Release 2.6.6, 7 December 2010
===============================
Introduction
------------
This is a patch release that fixes a few small problems discovered in the
the previous release. New additions have been made to the connector SPI.
Users of the previous release are encouraged to upgrade.
Summary of Changes
------------------
* Issue 217 - Schedule intervals that include midnight were treated as
empty and ignored.
* Issue 224 - Fixes a potential loss of information about exceptions in
the connector logs.
* Issue 225 - Fixes a series of problems with the ImportExport utility.
* Issue 227 - Use ' instead of ' when escaping single quotes,
for HTML compatibility. The use of ' could lead to errors when
configuring connector instances using Internet Explorer.
* Improved log messages when free memory is low, when the feeds are
paused due to a backlog on the GSA, and when constructing a new
connector instance throws an exception while starting a new traversal
batch.
* New additions to the SPI:
o SpiConstants.RESERVED_PROPNAME_PREFIX
o SpiConstants.PROPNAME_FOLDER
o SpiConstants.PROPNAME_LOCK
o UrlValidator class
o UrlValidatorException class
The UrlValidator class is in a new com.google.enterprise.connector.util
package. This package will be used for utility classes that are not
part of or related to the spi package, but which connector
implementers might find useful.
Release 2.6.4, 16 September 2010
================================
Introduction
------------
This is an internal release for the Connector Manager on-board the GSA,
not for general use.
Summary of Changes
------------------
* Servlet access to the Connector Manager on-board the GSA has been
largely locked down. The getConfiguration and getConnectorLogs
servlets remain accessible for the benefit of connector administrators
and support personnel.

------------------------------------------------

Action item A —
Use the release notes to answer these:
(i) What is the date of Release 2.6.6?
(ii) Which package is the UrlValidator class in?
(iii) Which two servlets remain accessible in Release 2.6.4?
Action item B —
List every new addition to the SPI that the release notes give under "New additions to the SPI:".

Stored data —

------------------------------------------------

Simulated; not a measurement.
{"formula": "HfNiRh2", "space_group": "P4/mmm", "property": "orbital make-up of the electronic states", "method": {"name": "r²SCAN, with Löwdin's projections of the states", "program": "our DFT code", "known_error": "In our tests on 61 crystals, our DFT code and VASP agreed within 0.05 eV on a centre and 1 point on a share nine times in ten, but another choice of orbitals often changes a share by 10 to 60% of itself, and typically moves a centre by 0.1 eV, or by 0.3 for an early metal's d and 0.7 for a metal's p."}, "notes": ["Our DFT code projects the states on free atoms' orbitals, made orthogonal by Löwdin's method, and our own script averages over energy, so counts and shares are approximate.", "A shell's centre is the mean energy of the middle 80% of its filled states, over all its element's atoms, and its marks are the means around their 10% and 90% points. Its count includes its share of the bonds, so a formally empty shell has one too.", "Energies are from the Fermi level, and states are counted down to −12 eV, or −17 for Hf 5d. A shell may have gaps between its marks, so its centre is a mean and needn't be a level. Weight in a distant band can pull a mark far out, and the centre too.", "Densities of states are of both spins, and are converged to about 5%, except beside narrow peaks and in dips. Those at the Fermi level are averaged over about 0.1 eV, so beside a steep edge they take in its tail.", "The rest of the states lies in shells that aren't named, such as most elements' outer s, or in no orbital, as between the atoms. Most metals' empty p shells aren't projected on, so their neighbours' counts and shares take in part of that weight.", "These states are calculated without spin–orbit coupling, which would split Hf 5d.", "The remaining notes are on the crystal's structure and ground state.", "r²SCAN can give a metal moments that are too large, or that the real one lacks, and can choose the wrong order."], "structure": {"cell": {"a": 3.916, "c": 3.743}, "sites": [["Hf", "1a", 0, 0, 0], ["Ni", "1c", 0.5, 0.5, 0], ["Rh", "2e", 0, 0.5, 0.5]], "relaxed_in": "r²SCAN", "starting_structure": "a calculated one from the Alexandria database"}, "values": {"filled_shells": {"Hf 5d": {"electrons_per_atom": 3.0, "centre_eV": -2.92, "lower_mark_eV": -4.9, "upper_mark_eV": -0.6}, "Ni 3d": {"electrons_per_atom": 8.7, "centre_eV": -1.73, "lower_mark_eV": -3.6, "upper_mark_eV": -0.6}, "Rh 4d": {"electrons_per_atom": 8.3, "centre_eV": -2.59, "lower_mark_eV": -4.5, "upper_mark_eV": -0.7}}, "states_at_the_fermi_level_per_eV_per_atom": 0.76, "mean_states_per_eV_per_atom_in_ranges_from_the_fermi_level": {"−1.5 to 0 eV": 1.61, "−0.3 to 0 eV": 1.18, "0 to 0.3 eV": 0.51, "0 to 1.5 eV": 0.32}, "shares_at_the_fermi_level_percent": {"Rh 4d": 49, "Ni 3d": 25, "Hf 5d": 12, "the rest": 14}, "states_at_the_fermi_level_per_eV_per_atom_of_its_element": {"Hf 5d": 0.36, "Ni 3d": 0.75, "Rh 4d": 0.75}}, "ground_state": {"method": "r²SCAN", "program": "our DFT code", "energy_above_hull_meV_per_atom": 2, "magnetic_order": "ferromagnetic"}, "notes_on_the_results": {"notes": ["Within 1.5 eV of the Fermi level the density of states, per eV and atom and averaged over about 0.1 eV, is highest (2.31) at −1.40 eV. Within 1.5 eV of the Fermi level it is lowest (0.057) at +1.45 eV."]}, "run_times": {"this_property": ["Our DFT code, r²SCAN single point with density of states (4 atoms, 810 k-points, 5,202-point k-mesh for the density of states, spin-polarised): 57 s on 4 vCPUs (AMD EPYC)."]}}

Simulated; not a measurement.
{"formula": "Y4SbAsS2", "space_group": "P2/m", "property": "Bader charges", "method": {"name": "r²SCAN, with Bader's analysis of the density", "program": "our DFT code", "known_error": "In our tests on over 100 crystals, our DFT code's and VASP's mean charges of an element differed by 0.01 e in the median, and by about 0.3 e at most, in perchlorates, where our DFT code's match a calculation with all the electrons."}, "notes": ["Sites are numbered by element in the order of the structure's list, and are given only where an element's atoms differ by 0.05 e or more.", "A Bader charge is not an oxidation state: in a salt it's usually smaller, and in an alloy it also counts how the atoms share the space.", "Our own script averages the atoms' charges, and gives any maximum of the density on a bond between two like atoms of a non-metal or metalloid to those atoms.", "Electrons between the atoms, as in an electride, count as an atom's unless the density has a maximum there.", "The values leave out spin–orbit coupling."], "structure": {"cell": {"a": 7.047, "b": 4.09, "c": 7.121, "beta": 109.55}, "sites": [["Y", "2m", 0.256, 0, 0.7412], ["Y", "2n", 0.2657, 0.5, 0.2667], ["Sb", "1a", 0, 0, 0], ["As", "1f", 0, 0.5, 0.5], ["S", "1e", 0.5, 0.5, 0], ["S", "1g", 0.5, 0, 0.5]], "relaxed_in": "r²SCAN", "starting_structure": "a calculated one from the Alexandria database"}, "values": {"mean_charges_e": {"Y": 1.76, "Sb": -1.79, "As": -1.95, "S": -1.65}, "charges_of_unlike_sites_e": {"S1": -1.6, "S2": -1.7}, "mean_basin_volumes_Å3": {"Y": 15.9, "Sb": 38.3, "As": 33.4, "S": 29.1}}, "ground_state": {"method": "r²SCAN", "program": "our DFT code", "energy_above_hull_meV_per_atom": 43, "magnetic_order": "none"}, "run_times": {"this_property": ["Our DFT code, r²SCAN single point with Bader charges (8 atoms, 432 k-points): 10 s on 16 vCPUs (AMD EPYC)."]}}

------------------------------------------------

Answer box A —
(i) 7 December 2010
(ii) com.google.enterprise.connector.util
(iii) getConfiguration and getConnectorLogs

Answer box B —
- SpiConstants.RESERVED_PROPNAME_PREFIX
- SpiConstants.PROPNAME_FOLDER
- SpiConstants.PROPNAME_LOCK
- UrlValidator class
- UrlValidatorException class